—The Purple Rose of Cairo
She's gone. She gave me a pen. I gave her my heart, she gave me a pen.
So, let's talk.
What do you do after a certain unexpected and earth-shaking relationship status change in Dragon Age: Inquisition?
Yeah. You know. That moment after Solas dumps you.
Did you take the option to call him an asshole? Or did you shrug? Cry? Yell banal’abelas, banal’vhenan? Or did you nod understandingly while calmly waiting for him to work out his internal bullshit? If so, you're a far better person than my poor Inky, who in my own internal headcanon went off to get schnockered at The Herald's Rest for a week and who then filled all Solas's favorite wine bottles with tea.

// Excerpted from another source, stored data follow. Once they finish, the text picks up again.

Answer: hop distance over the barrier 2.4 Å, largest net host-atom displacement for the hop across the barrier 0.6 Å, single-hop migration barrier from the shallower site (coarser settings) 0.09 eV and energy barrier for that single jump from its lower-energy side at coarser settings 0.69 eV

Task: estimate the r²SCAN+rVV10 result for one N2 molecule in Si40O40N18C10H14 model of amorphous SiOCN with 11 at.% hydrogen (at one cell's bottleneck, in a ring of 8 Si, 1 C, 2 N and 5 O atoms, centred 2.14 Å from the nearest atom of the undisturbed glass, closest contact N to H 2.38 Å) (remark: the glass is a bond-switching model; for the intact gas, which may also react with the glass).
Answer: hop distance over the barrier 5.3 Å, largest net host-atom displacement for the hop across the barrier 0.0 Å, single-hop migration barrier from the shallower site (coarser settings) 0.52 eV and energy barrier for that single jump from its lower-energy side at coarser settings 0.53 eV

Q: What does r²SCAN+rVV10 give for one Cl2 molecule in BPSG with an atomic ratio B:P:Si = 3:2:14 (modeled as Si28B6P4O75) (at one cell's bottleneck, in a ring of 7 Si, 3 B, 1 P and 11 O atoms, centred 1.73 Å from the nearest atom of the undisturbed glass, closest contact Cl to B 2.62 Å) (remark: the glass is a bond-switching model; bonds of the glass change)?
A: The hop distance over the barrier is 1.8 Å, the largest net host-atom displacement for the hop across the barrier is 1.5 Å, the single-hop migration barrier from the shallower site (coarser settings) is 0.31 eV and the energy barrier for that single jump from its lower-energy side at coarser settings is 1.02 eV.

Q: What does r²SCAN+rVV10 give for one He atom in a-C:H with a hydrogen content of 36 at.% (simulation cell C96H54) (at the diffusion bottleneck of one model cell, within a ring of 21 carbon atoms, centred 1.48 Å from the nearest atom of the undistorted glass, with a closest contact of 1.77 Å between He and H) (remark: the glass is a bond-switching model)?
A: The hop distance over the barrier is 4.7 Å, the largest net host-atom displacement for the hop across the barrier is 0.1 Å, the single-hop migration barrier from the shallower site (coarser settings) is 0.42 eV and the energy barrier for that single jump from its lower-energy side at coarser settings is 0.53 eV.

Task: estimate the r²SCAN+rVV10 result for one NH3 molecule in phosphorus-doped oxide (PSG) with 1 P per 8 Si (Si32P4O74 cell) (within a ring of 11 Si, 1 P and 12 O at a single cell's bottleneck, centred 1.79 Å from the nearest atom of the undeformed glass, tightest contact 1.94 Å between N and Si) (remark: the glass is a bond-switching model).
Answer: hop distance over the barrier 3.5 Å, largest net host-atom displacement for the hop across the barrier 0.4 Å, single-hop migration barrier from the shallower site (coarser settings) 0.37 eV and energy barrier for that single jump from its lower-energy side at coarser settings 0.74 eV

Task: estimate the r²SCAN+rVV10 result for one Ar atom in hydrogenated amorphous silicon (a-Si:H) containing 10% hydrogen (H12Si108 supercell) (at the diffusion bottleneck of one model cell, within a ring of 16 silicon atoms, centred 1.36 Å from the nearest atom of the undistorted glass, with a closest contact of 2.23 Å between Ar and H) (remark: a learned potential made the glass).
Answer: hop distance over the barrier 5.7 Å, largest net host-atom displacement for the hop across the barrier 0.3 Å, single-hop migration barrier from the shallower site (coarser settings) 1.62 eV and energy barrier for that single jump from its lower-energy side at coarser settings 1.83 eV

Task: estimate the r²SCAN+rVV10 result for one Cl2 molecule in low-k organosilicate glass (SiCOH) with a 1:3 CH3:Si ratio (Si30C10O55H30 supercell) (one amorphous cell, at its Si9O9 ring bottleneck, nearest atom 2.11 Å from the center in the gas-free matrix, minimum penetrant–matrix distance Cl–O 2.58 Å) (remark: the glass is a bond-switching model; a lower path may be missing).
Answer: hop distance over the barrier 5.6 Å, largest net host-atom displacement for the hop across the barrier 1.3 Å, single-hop migration barrier from the shallower site (coarser settings) 0.42 eV and energy barrier for that single jump from its lower-energy side at coarser settings 1.31 eV

Q: What does r²SCAN+rVV10 give for one triplet O2 molecule in HfSiO4 (amorphous) (one cell's permeation bottleneck, inside a 2 Hf/6 Si/8 O ring, center 1.45 Å from the nearest original glass atom position, tightest contact 2.42 Å from O to O) (remark: a learned potential made the glass; bonds of the glass change; the search can miss sites where the gas takes an electron or reacts)?
A: The hop distance over the barrier is 4.9 Å, the largest net host-atom displacement for the hop across the barrier is 0.3 Å, the single-hop migration barrier from the shallower site (coarser settings) is 0.56 eV and the energy barrier for that single jump from its lower-energy side at coarser settings is 0.63 eV.

Task: estimate the r²SCAN+rVV10 result for one NH3 molecule in a-BN (sp²) (one amorphous cell, at its B9N9 ring bottleneck, nearest atom 2.48 Å from the center in the gas-free matrix, minimum penetrant–matrix distance H–N 1.96 Å) (remark: the glass is a bond-switching model; for the intact gas, which may also react with the glass; the barrier is only a lower bound for its path; one of the path's saddles is unconfirmed, so the barrier may be too low; a lower path may be missing).
Answer: hop distance over the barrier 4.8 Å, largest net host-atom displacement for the hop across the barrier 0.4 Å, single-hop migration barrier from the shallower site (coarser settings) 0.61 eV and energy barrier for that single jump from its lower-energy side at coarser settings 1.24 eV

Task: estimate the r²SCAN+rVV10 result for one Ne atom in Al2O3 (amorphous) (one amorphous cell, at its Al5O5 ring bottleneck, nearest atom 1.81 Å from the center in the gas-free matrix, minimum penetrant–matrix distance Ne–O 2.13 Å) (remark: a learned potential made the glass; bonds of the glass change).
Answer: hop distance over the barrier 5.3 Å, largest net host-atom displacement for the hop across the barrier 0.2 Å, single-hop migration barrier from the shallower site (coarser settings) 1.99 eV and energy barrier for that single jump from its lower-energy side at coarser settings 2.16 eV

Task: estimate the r²SCAN+rVV10 result for one Xe atom in amorphous SiC:H with a hydrogen content of 42 at.% (simulation cell Si40C44H60) (single-cell bottleneck, center-to-nearest-atom distance 1.59 Å in the pristine glass, closest approach 2.15 Å between Xe and H) (remark: the glass is a bond-switching model).
Answer: hop distance over the barrier 5.1 Å, largest net host-atom displacement for the hop across the barrier 1.0 Å, single-hop migration barrier from the shallower site (coarser settings) 0.90 eV and energy barrier for that single jump from its lower-energy side at coarser settings 1.74 eV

I didn't take it so well either. In a weak moment, I called a gamer friend, Kimberley, to admit the depths of my outrage. And she's never let me forget it.
I'd really loved Bull's romance previously, but okay, I admit it, my crush on Solas was even worse—pixellated or not, I'd definitely found myself gazing at him more than once with little hearts in my eyes. For this reason, writing my latest analyses on Solas's romance has been even more fun than usual, but reliving its humiliation and fabulousness also made me think again about how oddly emotional these game moments can be.
Case in point... Exhibit A.
I pause the game. Click a number on my phone.
Kimberley: Hey, what's up?
Sigh. True story. And in all seriousness there is this small part of my brain that's still waiting for some kind of resolution there. I can laugh about it (and often do), but there's a reason many of us nevertheless wince a little when we call this emotional state Solavellan Hell.
I mean... sometimes, if a game is good enough, this stuff sure feels emotionally real. That's part of the fun of it, oddly enough.
Another fun aspect to all the suffering is that if I ever want consolation on this, I've got it in spades. Because I am not alone. Thousands of other gamers all over the world have also romanced my commitment-phobic, lonely elven god boyfriend. So we're all kind of supportive and sweet to each other when we hang out on social media or post in groups or message boards. It's pretty funny, as if we all have the same ex, but minus the residual jealousy or weirdness.
POV (Emotion Versus Reality)
And it's the same with almost all of us, I notice. We start out by saying "My Inquisitor" did this, or "My Warden" did that, but you know what happens every time? The first person sneaks in—lord knows, you've had to have noticed it here on my blog, since I do it constantly. The shift is almost imperceptible for me at this point—from "she did this," or "he did that," to "I did this" or "I did that." Because yes, you're building a character when you play these RPGs, but the Dragon Age team in creating them, and especially in the case of Inquisition, also thoroughly understands that you're additionally invested on a powerful and personal level that may surprise you (it always does me), and bam, at certain, sneaky moments, you'll almost certainly find your heart engaged, as well as your imagination and intellect.
But, well, that's what you get when you give your heart to a fictional character. Or when you don't do the Dark Ritual. Or when you don't save the Chargers.
Or when you romance Solas.
While it's not always exactly a barrel of laughs, as an emotional experience in Dragon Age, Solas's romance is, for me, unparalleled. And that's even before you factor in the ornate and poetic language, or the surging melancholy strings of Trevor Morris's gorgeous and cinematic soundtrack, or Gareth David-Lloyd and Alix Wilton Regan's beautiful voices, or the haunting and lovely character design, or the breathtaking and sorrowful backdrops of Thedas.
So. Yeah: Next post. Let's do this...
Let's talk about Solas's romance...
**NOTE: Two years later, Kimberley played Dragon Age: Inquisition. And she romanced... (wait for it)... SOLAS.